Mark Kim, chief executive officer of the MSRB, in announcing the effort late last year, noted that he believes that “an impactful way to support the efforts of regulated entities to comply with our rules is to assess whether a rule is no longer achieving its intended purpose or if there are disproportionate costs or burdens associated with compliance for certain types of firms.”

Many of the commenters have noted not only the extremely difficult task of having to comply with the one-minute reporting window, but also the strenuous costs associated with establishing systems to make them comply with it, in addition to the challenges small firms face generally in having to comply with the “pile on” of regulations.

“Although I believe that the MSRB has good intentions, I strongly feel that the current regulatory environment disproportionately penalizes small broker-dealers who most likely don’t have large compliance teams and the seemingly unlimited resources of larger firms,” wrote Mike Petagna, president, Amuni Financial. “Since our small firm lacks a large dedicated compliance department, we spend precious time responding to regulatory inquiries and complying with new regulations; time that could otherwise be spent serving our clients,” he added. “Often, we face unrealistic turnaround times, only to wait months for the next round of questions after our responses.”

Petagna went on to note that the municipal market differs significantly from the taxable and equity markets, and that the one-minute reporting window will likely consolidate the marketplace further. 

Matthew Kamler, president of Sanderline Securities said that the one-minute reporting window requires smaller firms to invest in order entry software, such as Bloomberg’s TOMS system, which carries an annual price tag of $250,000.

But outside of the one-minute reporting requirement coming soon, there are other issues that continue to burden some firms that don’t fit squarely into being characterized as a municipal securities dealer.

“Despite our many years of employment and experience in the industry, MSRB required us to pass two new exams in order to continue to be employed,” wrote Elaine Philbrick, principal at Derivative Advisors, a swap broker. “Both the new exams, Series 50 and 54, covered material unrelated to our firm or work.

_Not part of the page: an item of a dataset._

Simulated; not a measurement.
{"material": "amorphous Sc₀.₈Ti₀.₂O₁.₆ on GaN", "family": "amorphous insulators on GaN and silicon carbide", "design": {"channel": "GaN", "host": "Sc", "guest": "Ti", "share": 0.2, "nitrogen": 0}, "what": "one periodic stack of amorphous Sc₀.₈Ti₀.₂O₁.₆ and GaN(0001), with two interfaces", "formula": "Ga120Sc36Ti9H18N120O81", "method": "Quenched from the melt with the learned potential PET-MAD, and partly relaxed in r²SCAN with the channel's inner planes held. The barriers use this stack's line-up, HSE06 edges for the channel, and dielectric-dependent PBE0 edges for the vibrating glass. The channel is two mirrored halves, whose backs are capped with hydrogen and face each other across a gap.", "check_against_measurements": {"summary": "Barriers for holes were compared with 18 photoemission values from three groups, mostly of simple oxides on GaN. A change of insulator within one group's values was 0.63 eV off, against 1.03 eV for predicting no change, but among the metal oxides alone it was hardly better than predicting no change. Barriers for electrons failed the same check (1.6 eV off, no better than no change), and oxynitrides, the interface's own dipole and the other properties are unchecked.", "properties": {"barrier for holes": {"bar": "missed, with an error in a change of 0.63 eV, where 0.5 was allowed and predicting no change gives 1.03", "least_change_taken_as_resolved": "0.65 eV"}}, "failed": {"barrier for electrons": "an error in a change of 1.63 eV, against a bar of 0.50 and 1.60 for predicting no change"}}, "known_limit": "Against 12 measured cases on GaN and SiC, ten of this method's conduction edges were within about 0.8 eV, as often high as low. MgO's was about 3 eV too low, and that of an oxide of Al and Ti 1.5 eV too high. So a change in the barrier for electrons between insulators was no better than predicting none.", "caveats": ["By our own rule, a cell is partly crystallised if its cations' strongest Bragg peak is over half a perfect crystal's. Glassy ones have 0.15 to 0.4 of it, and some lie between.", "The hybrid's gaps of these glasses can miss those of real films by about 2 eV either way. Silica's is 9.9 eV against a measured 8.9 (Afanas'ev and Stesmans, 2000), and MgO's barriers on GaN are 2.3 eV for holes and 0.1 for electrons, against a measured 1.2 and 2.8 (Supardan and colleagues, 2019)."], "quench_ps": 13.8, "partly_crystallised": false, "strongest_bragg_peak_of_the_cations": 0.193, "barriers_ev": {"electrons": 1.536, "holes": 0.846}, "r2scan_gap_at_one_k_point_ev": 2.328, "largest_force_left_ev_angstrom": 0.124, "structure_from_learned_potential": {"lattice_angstrom": [[9.567, 5.524, 0.0], [-9.567, 5.524, 0.0], [0.0, 0.0, 46.852]], "sites_fractional": [["Ga", 0.0015, 0.5015, 0.5966], ["Ga", 0.1704, 0.8316, 0.5995], ["Ga", 0.0011, 0.9973, 0.5988], ["Ga", 0.1683, 0.3318, 0.5976], ["Ga", 0.3361, 0.6662, 0.5975], ["Ga", 0.337, 0.1654, 0.599], ["Ga", 0.502, 0.5009, 0.599], ["Ga", 0.6717, 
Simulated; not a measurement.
{"formula": "CoRh3Pt", "space_group": "Cmcm", "property": "relaxed structure and formation energy", "method": {"name": "r²SCAN", "program": "dft", "known_error": "On magnetic metals in our tests, it missed measured formation enthalpies by 0.08 eV per atom and volumes by 2% on average. Its competing phases and elements may have used any of our builds. Put on one zero, their energies agreed within 0.13 meV per atom in nine of ten, but about one magnetic run in fifty ended in another state."}, "notes": ["A learned potential took the relaxation's first steps, and DFT finished it. No distortion of lower symmetry was looked for, except any that an order of spins or orbitals brings, so the crystal may be unstable against one.", "The values with spin–orbit coupling rest on a further run, with no atom moved and the spins started along c. All the others leave it out.", "The hull is built from a list of measured and predicted phases of these elements, in the same method. Most of those were relaxed by a learned potential and then loosely by DFT, which in a few left the potential's cell as it was.", "In our tests the cohesive energies of 22 transition metals missed by 0.4 eV per atom on average, and a compound carries its elements' errors in proportion.", "The states at the Fermi level are averaged over about 0.1 eV.", "A label such as Rh1 counts that element's sites, in the structure's order.", "The formation energy is relative to ferromagnetic fcc Co (lower in r²SCAN than its usual form), fcc Rh and fcc Pt.", "Our list of phases has no other structure of this formula, so none was compared.", "r²SCAN puts the magnetic metals Cr, Fe and Co too low in energy beside many of their compounds, so one that has been made can seem unstable, most of all where that element is among its competing phases. In our tests, the formation energies of CoSb, Co₂P, Zr₂Co, HfCo₂, FeGe, FeSi and Cr₃Si lay about 0.1 to 0.2 eV per atom above measured ones, but those of Pt's alloys with Cr or Fe (CrPt₃, FePt, FePt₃ and Fe₃Pt) lay about as far below.", "The magnetic orders were compared without spin–orbit coupling, which is strong on Rh, and can change which is lowest.", "r²SCAN can give a metal moments that are too large, or that the real one lacks, and can choose the wrong order."], "structure": {"cell": {"a": 3.816, "b": 18.654, "c": 3.824}, "sites": [["Co", "4c", 0, 0.2502, 0.25], ["Rh", "4c", 0, 0.0523, 0.25], ["Rh", "4c", 0, 0.6572, 0.25], ["Rh", "4c", 0, 0.8423, 0.25], ["Pt", "4c", 0, 0.4472, 0.25]], "relaxed_in": "r²SCAN", "before_relaxation": {"source": "a calculated one from the Alexandria database", "space_group": "Cmcm", "cell": {"a": 3.844, "b": 18.794, "c": 3.846}, "sites": [["Co", "4c", 0, 0.2503, 0.25], ["Rh", "4c", 0, 0.0528, 0.25], ["Rh", "4c", 0, 0.6572, 0.25], ["Rh", "4c", 0, 0.8421, 0.25], ["Pt", "4c", 0, 0.447, 0.25]]}}, "values": {"formation_energy_eV_per_atom": -0.003, "energy_above_hull_meV_per_atom": 52, "cohesive_energy_eV_per_atom": 5.35, "band_gap_eV": 0.0, "states_at_fermi_level_per_eV_per_atom": 1.28, "unenhanced_sommerfeld_coefficient_mJ_per_K2_per_mol_of_atoms": 3.01, "density_g_per_cm3": 13.73, "volume_Å3_per_atom": 13.61, "magnetic_order": "antiferromagnetic", "kind_of_order_is_decided_in_this_method": true, "net_moment_μB_per_formula_unit": 0.0, "formation_energy_with_spin_orbit_eV_per_atom": -0.006, "band_gap_with_spin_orbit_eV": 0.0, "states_at_fermi_level_with_spin_orbit_per_eV_per_atom": 1.27, "dimensions_of_bonding": 3, "is_polar": false, "nearest_neighbours_Å": {"Co–Rh": 2.57, "Rh–Pt": 2.7}, "neighbours": {"Co": "8 Rh (2 at 2.57 and 6 at 2.58 Å) and 4 Co at 2.70 Å [cuboctahedron]", "Rh1": "6 Pt (4 at 2.70 and 2 at 2.74 Å) and 6 Rh (4 at 2.73 and 2 at 2.74 Å) [cuboctahedron]", "Rh2": "4 Co at 2.58 Å, 6 Rh (4 at 2.70 and 2 at 2.73 Å) and 2 Pt at 2.73 Å [cuboctahedron]", "Rh3": "4 Co (2 at 2.57 and 2 at 2.58 Å), 6 Rh (4 at 2.70 and 2 at 2.74 Å) and 2 Pt at 2.73 Å [cuboctahedron]", "Pt": "10 Rh (4 at 2.70, 4 at 2.73 and 2 at 2.74 Å) and 2 Pt at 2.75 Å [cuboctahedron]"}, "shortest_distances_of_other_pairs_Å": {"Co–Pt": 3.67}, "lowest_mixture_of_other_formulas": [{"formula": "Rh", "share_of_atoms": 0.6}, {"formula": "CoPt2", "space_group": "I4/mmm", "share_of_atoms": 0.24, "formation_energy_eV_per_atom": -0.152, "structure_is_from": "Alexandria"}, {"formula": "Co3Pt", "space_group": "P6_3/mmc", "share_of_atoms": 0.16, "formation_energy_eV_per_atom": -0.117, "structure_is_from": "the Materials Project"}], "energy_above_that_mixture_meV_per_atom": 52}, "run_times": {"relaxation_and_ground_state": ["The learned potential PET-OMat, first guess at the structure, which DFT may not use (10 atoms): 9 s on 4 vCPUs (AMD EPYC).", "r²SCAN single point, 6 runs (10 atoms): from 14 s (360 k-points, light settings) to 48 s (360 k-points, spin-polarised, light settings) on 4 vCPUs (AMD EPYC), summing to 2.9 min.", "r²SCAN single point, 9 runs (spin-polarised): from 23 s (20 atoms, 180 k-points, light settings) to 57 s (20 atoms, 192 k-points, light settings) on 16 vCPUs (AMD EPYC), summing to 5.5 min.", "r²SCAN relaxation, 4 runs (spin-polarised): from 20 s (10 atoms, 320 k-points, 5 steps) to 52 s (20 atoms, 320 k-points, 5 steps) on 16 vCPUs (AMD EPYC), summing to 2.3 min.", "r²SCAN single point (20 atoms, 324 k-points, spin-polarised): 7.7 min on 16 vCPUs (AMD EPYC).", "r²SCAN single point with band energies (20 atoms, 324 k-points, bands at 186 k-points, spin-polarised): 70 s on 16 vCPUs (AMD EPYC).", "r²SCAN single point with density of states (20 atoms, 98 k-points, 784-point k-mesh for the density of states, spin-polarised): 46 s on 16 vCPUs (AMD EPYC).", "r²SCAN+SOC single point with density of states (20 atoms, 98 k-points, 784-point k-mesh for the density of states): 3.6 min on 16 vCPUs (AMD EPYC).", "Together these used 5.8 vCPU-hours."]}}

We estimate only 5% of the questions were related to interest rate derivatives, and the rest pertained to credit analysis and issuance of municipal debt which is unrelated to our firm and has nothing to do with us or our services.”

Uniform fees across all players in the market was also noted as a sore spot.

“Fees for small firms should not be the same as for larger firms, but lower,” wrote Dennis Dix, Jr., principal at Dixworks. “Using the SEC risk-based protocol for examinations, small firms require less monitoring than large firms. Large fees represent a substantial burden for small firms and should be reduced.”

Others took aim at smaller requirements that aren’t questioned as often. Dimitry Semenov, principal at Ridgeline Municipal Strategies, wrote that the requirement to develop written supervisory procedures “can be easily mitigated by provisioning an easy-to-use template with regular updates and notifications that smaller firms could utilize to develop and update their WSPs without having to hire outside consultants,” he said.

The MSRB is continuing to accept comments on this topic.